Inelastic Electron-Deuteron Scattering Cross Sections at High Energies

Abstract

The effects on the cross sections for the inelastic electron-deuteron scattering process $e+d\to e+n+p$ of interactions between the outgoing nucleons are examined in detail. The cross sections are calculated in the first Born approximation with respect to the electromagnetic interaction using nucleon wave functions modified by the final state interactions. Crude estimates indicate that the peak value of the cross section $\frac{d^2\sigma }{\left(d{\Omega }_{e}d{E_e}^{\prime }\right)}$ may be decreased by ∼5-10% in the presence of such interactions. It is shown in an Appendix that additional decreases of ∼5% will result when proper account is taken of the $D$-state component of the deuteron wave function. These changes in the cross section affect appreciably the determination of the neutron magnetic form factor from the experimental scattering cross sections.
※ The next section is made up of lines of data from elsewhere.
[HSE06] Al3Sc6InGa2N12 in P-1 (remark: doubtful: it includes the strain energy of another functional's geometry): ΔE_mix vs. P2/m AlSc₂InN₄ and P2/m AlSc₂GaN₄ = 6.830 meV per atom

## Ti$_2$NiP$_2$ in P6$_3$/mmc
r2SCAN results
density: 5.17 g cm⁻³
energy above the lowest-energy combination of other phases: 52 meV per atom
cohesive energy: 5.31 eV atom⁻¹
electronic DOS g(E$_F$): 0.31 per eV per atom

## AgInOCl$_2$ in Pmmn
r2SCAN results
density: 4.92 g cm⁻³
energy above the lowest-energy combination of other phases: 24 meV per atom
cohesive energy: 3.37 eV atom⁻¹

## CsFe$_2$O$_4$ in P$\bar{1}$
HSE06 results
E$_g$^HSE06: 1.97 eV

## LiAlS2 in R32
DD-r²SCANH results
calculated energy band gap: 5.36 eV

## Zr4C3O in Pm-3m
r2SCAN results
modulus of rigidity: 173 GPa
Young's modulus: 415 GPa

## FeBe$_2$ in P$\bar{6}$2m
PBE results
magnetization M: 0.00 μB/atom
lab value: FeBe2 (P63/mmc): saturation moment per atom = 0.6467 μB (5 K, magnetization)

## lacunar spinel GaTa$_4$Se$_8$
PBE results
density: 8.18 g cm⁻³
energy above the lowest-energy combination of other phases: 14 meV per atom
cohesive energy: 5.07 eV atom⁻¹
electronic DOS g(E$_F$): 0.59 per eV per atom

## Nb$_6$AlSn in Pm$\bar{3}$
r2SCAN results
cell volume per atom: 18.0 Å^3/atom

## NaMgAlF$_6$ in P321
PBE0 results
ΔE$_f$: -3.54 eV atom⁻¹

## Cs$_2$(BF$_4$)Cl in I4/mcm
PBEsol results
calculated energy band gap: 4.46 eV

## Cu$_2$SiS$_3$ in Cmc2$_1$
r²SCAN+rVV10 results
ΔE$_f$: -0.55 eV atom⁻¹

## 2H-barium manganese trioxide in P6$_3$/mmc, transition: Néel
r²SCAN+U fit to orders results
mean-field Néel temperature T_N from energy mapping: 442 K
θ$_{CW}$ (fit to energies of magnetic configurations): -440 K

Calculated properties

Pr2IrZn [P2_1/m] | r2SCAN meta-GGA | E_form -0.57 eV per atom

Simulation summary

amorphous In-Ga-Zn oxide (In:Ga:Zn = 4:2:3), O atom (bonded to 2 In and 1 Ga; to 2 In and 2 Ga without the defect; 3.03 Å from the defect) at an O vacancy holding one H (charge +1; as H on metal; the missing O was bonded to 1 In, 1 Ga and 1 Zn; nearest metals Ga at 2.0 Å, Zn at 2.0 Å, In at 2.2 Å, In at 3.2 Å and In at 3.3 Å) by LAK on r2SCAN geometries (remark: such values missed their lab check; a learned potential made the glass; includes a lasting rearrangement of the glass) => C_Q(¹⁷O) 4.35 MHz
α-Ti [P63/mmc, No. 194], In–vacancy pair moving on the Ti sublattice, path: the lowest for long-range travel within one plane by RPBE => migration energy barrier 0.62 eV
wurtzite AlN [P63mc, No. 186], Si at the N position (Si_N), charge +1, spin 1, about Cs symmetry, nucleus: N with 4 Al at 1.87 to 1.91 Å, 3.14 Å from the atom with the most spin, mean of 2 alike by DD-PBE0 on HSE06 geometries => a_iso(¹⁴N) 6.20 MHz, ¹⁴N dipolar HFCC A_dip (A∥ = A_iso + 2A_dip) 2.05 MHz, ¹⁴N quadrupole coupling constant e²qQ/h 0.26 MHz, Voronoi atomic spin population ρ 0.076 electrons
amorphous InGaZnO4 (cooled at 3 K/ps), O atom (neighbours Ga at 1.88 Å (which has 3 O), Ga at 1.89 Å (4 O), In at 2.16 Å (5 O); 2.55 Å from the defect) at interstitial H (charge -1; as H on metal; nearest metals Ga at 1.6 Å, In at 2.1 Å, Zn at 2.6 Å, Zn at 3.2 Å and Zn at 3.3 Å) by HSE06 ΔSCF on r2SCAN geometries (remark: not checked against measurements; a learned potential made the glass; usually not the lowest form at this charge; includes a lasting rearrangement of the glass; without the cell's charged background, about 0.2 eV higher per unit of positive charge) => O 1s chemical shift in binding energy, referenced to the average of all O sites in the defect-free film 0.00 eV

DFT results

HgCu2Cs3Cl9 in #164 was studied in r2SCAN+rVV10, where its V/N equals 25.3 Å³ per atom.
RuH2Cl6 in #15 was studied in r2SCAN+rVV10, where its E_form equals -0.69 eV/atom.
Ca2TaVO6 in P-1 was studied in r2SCAN+U, where its distance to the convex hull equals 17 meV/atom, its density equals 5.77 g cm⁻³ and its formation energy with SOC equals -3.223 eV/atom.
Within r2SCAN, SnBa3O4 in #31 is found to have a density of 6.10 g cm⁻³.
Within r2SCAN, Ti8CoSb2 in C2/m is found to have an E_form of -0.30 eV/atom.
Within r2SCAN+U, Mo2ZnO4 in #1 is found to have a C11 of 205 GPa, a C12 of 123 GPa, a C13 of 132 GPa, a C22 of 221 GPa, a C23 of 140 GPa and a C33 of 229 GPa.
Within r2SCAN, Ni5Zn2Ga in I4/mmm is found to have an interband imaginary permittivity ε″ at 3 eV of 8.2 and an interband imaginary permittivity ε″ at 5 eV of 9.4.
Mg2AgIn3 in Pmm2 was studied in r2SCAN, where its E_form equals -0.07 eV/atom.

First-principles data

Crystal; Symmetry; Theory; Result
CaIr3Sn7; R-3c; r2SCAN; "unscreened intraband plasma energy 2.71 eV; smallest principal value of unscreened ħω_p 1.84 eV; position of the lowest plasmon resonance 15.39 eV; absorptance averaged over the solar spectrum in the opaque limit 48 %; luminous transmittance T_lum for a 10 nm thin film 20 %; width of the hyperbolic region 0.00 eV"
Mg10Ag3Ga3; P-62m; r2SCAN; "unscreened intraband plasma energy 4.43 eV; position of the lowest plasmon resonance 11.24 eV; −ε′/ε″ (633 nm) 1.2; absorptance averaged over the solar spectrum in the opaque limit 21 %; luminous transmittance T_lum for a 10 nm thin film 16 %; width of the hyperbolic region 0.00 eV"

Computed values

DFT (PBEsol) gives Ca2FeO3 (P-3m1) a formation energy per atom of -2.27 eV per atom.
hybrid DFT (HSE06) predicts that SrCa3Au4P4 (C2/m, monoclinic) has a formation energy per atom of -0.94 eV per atom.
DFT (LDA) gives WPt (Amm2, orthorhombic) (remark: doubtful: it includes the strain energy of another functional's geometry) a formation energy per atom of -0.21 eV per atom.
SCAN gives RaNiBr6 (R-3m) (remark: doubtful: it includes the strain energy of another functional's geometry) a formation energy per atom of -1.21 eV per atom.
DFT (r2SCAN) predicts that LiCuGa2S4 (I-4, tetragonal) has a formation energy per atom of -0.97 eV per atom.
vdW-DF predicts that Ca4AsSbO (I4mm, tetragonal) has a formation energy per atom of -1.88 eV per atom.
PBEsol+D3(BJ) gives Mg2Hg5S7 (R3m, rhombohedral) a formation energy per atom of -0.67 eV per atom.
PET-OMat-S (machine-learned potential) predicts that CaLaPtCu (P3m1, trigonal) has a formation energy per atom of -0.59 eV per atom.
SCAN gives Mg2HfZrCu4 (P4/mmm, tetragonal) (remark: doubtful: it includes the strain energy of another functional's geometry) a formation energy per atom of -0.24 eV per atom.
PET-MAD-S 1.6 (machine-learned potential) gives ZrNb3C2P2 (P3m1, trigonal) a formation energy per atom of -1.01 eV per atom.
hybrid DFT (HSE06) predicts that HfZrTa2Si2 (I4mm, tetragonal) has a formation energy per atom of -0.78 eV per atom.
hybrid DFT (HSE06) predicts that gamma′-TiNi3 has a formation energy per atom of -0.41 eV per atom. Experiment gives TiNi3 (hexagonal, P63/mmc) a formation enthalpy of -33.5 kcal/mol (298 K).
hybrid DFT (HSE06) gives MgScS2 (R-3m, rhombohedral) a formation energy per atom of -1.72 eV per atom.
DFT (PBEsol) predicts that Li2TaBiO6 (R3, rhombohedral) has a formation energy per atom of -2.00 eV per atom.
DFT (PBEsol) gives Sr4TeSe3 (R-3m) a formation energy per atom of -1.99 eV per atom.
r2SCAN-L gives LiAgP2 (C2/m, monoclinic) a formation energy per atom of -0.24 eV per atom.
WC gives Sc5C3N (P6_3mc, hexagonal) (remark: doubtful: it includes the strain energy of another functional's geometry) a formation energy per atom of -0.70 eV per atom.
DFT (r2SCAN) predicts that TiV3C2N2 (I4/mmm, tetragonal) has a formation energy per atom of -1.05 eV per atom.
r2SCAN+D3(BJ) predicts that ordered Zr0.5Ti0.5Al3 (P-6m2, hexagonal) has a formation energy per atom of -0.38 eV per atom.
r2SCAN+SOC gives CaMg5P4 (P-3m1, trigonal) a formation energy per atom of -0.96 eV per atom.
PET-OMAD-S (machine-learned potential) gives MgAuCu2 (I-4m2, tetragonal) a formation energy per atom of -0.21 eV per atom.
DFT (r2SCAN) gives Zn2GeO4 (I-42m, tetragonal) a formation energy per atom of -1.70 eV per atom.
AM05 gives Ag5Sn (R32, rhombohedral) a formation energy per atom of -0.04 eV per atom.
DFT (LDA) gives LiLuTe2 (R-3m, rhombohedral) a formation energy per atom of -1.25 eV per atom.
r2SCAN+SOC predicts that Na3H2F (Immm) has a formation energy per atom of -1.17 eV per atom.
DFT (PBEsol) predicts that Ti3TaNb2W3Al3 (Imm2, orthorhombic) has a formation energy per atom of -0.18 eV per atom.
DFT (PBEsol) predicts that La2AlNiO6 (C2/m, monoclinic) has a formation energy per atom of -2.77 eV per atom.
hybrid DFT (HSE06) predicts that Sr2LaNbO6 (Fm-3m, cubic) has a formation energy per atom of -3.04 eV per atom.
vdW-DF-cx gives Sr3CaAu (Pm-3m, cubic) a formation energy per atom of -0.22 eV per atom.
DFT (PBEsol) predicts that Rb2Mg2PSb (P4mm, tetragonal) has a formation energy per atom of -0.58 eV per atom.
DFT (PBEsol) gives L21 MnRu2Sb a formation energy per atom of -0.07 eV per atom.
PET-OMAD-S (machine-learned potential) predicts that TiNbVN3 (Cm, monoclinic) has a formation energy per atom of -1.45 eV per atom.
Computed values

monoclinic TaNbSnO6 (C2) | DFT-HSE06 | mixing energy relative to Ta2SnO6 and Nb2SnO6 in the C2/c structure 0.672 meV/atom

r2SCAN run on L21 AgAuZn₂ finished: G = 27 GPa, Young's modulus = 74 GPa
r2SCAN+U run on Li3CoCr3O8 (R-3m) finished: G = 77 GPa, Young's modulus = 191 GPa
r2SCAN run on tetragonal LaSmSb (I4/mmm, No. 139) finished: formation energy from the elements = -1.03 eV atom⁻¹
r2SCAN run on monoclinic Fe₃Ge₈Te₈ (Cm, No. 8) finished: theoretical density = 6.05 g cm⁻³, energy relative to the most stable decomposition products = 85 meV atom⁻¹, cohesion energy = 3.32 eV atom⁻¹, electronic density of states at the Fermi level N(EF) = 0.13 per eV per atom
r2SCAN+U run on orthorhombic Mn₂VO₄ (Imma, No. 74) finished: theoretical density = 4.69 g cm⁻³, energy relative to the most stable decomposition products = 17 meV atom⁻¹
r2SCAN+rVV10 run on orthorhombic Au₅S₂Br (Imma, No. 74) finished: formation energy from the elements = 0.02 eV atom⁻¹
r2SCAN run on hexagonal EuCuAs (P6₃/mmc, No. 194) finished: bulk modulus K = 70 GPa
r2SCAN+U run on cubic Rb₈Mn₄F₁₉ (Pm3̄m, No. 221) finished: magnetic moment per atom = 0.23 μB/atom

Simulation summary

- Cs4Cu3F10 [C2/m, no. 12]: r2SCAN+U largest spin moment within a sphere 0.79 μB
- Mn2Ir6B [Fm-3m, no. 225]: r²SCAN largest spin moment within a sphere 3.91 μB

A new method of measuring the magnetic form factor based on the angular distribution of the outgoing nucleons is therefore proposed which eliminates almost all the uncertainties relating to the deuteron wave function and the effects of final state interactions. This method may also be used in conjunction with the dependence of the cross sections on the electron scattering angle to study the behavior of the neutron charge form factor in the region of large momentum transfers. The polarization of the outgoing nucleons is also calculated. While significant information may in principle be obtained from polarization measurements, the required experiments do not appear to be feasible at the present time. In an Appendix, the modifications of the cross sections resulting from relativistic effects are considered, and some uncertainties inherent in previous work are clarified.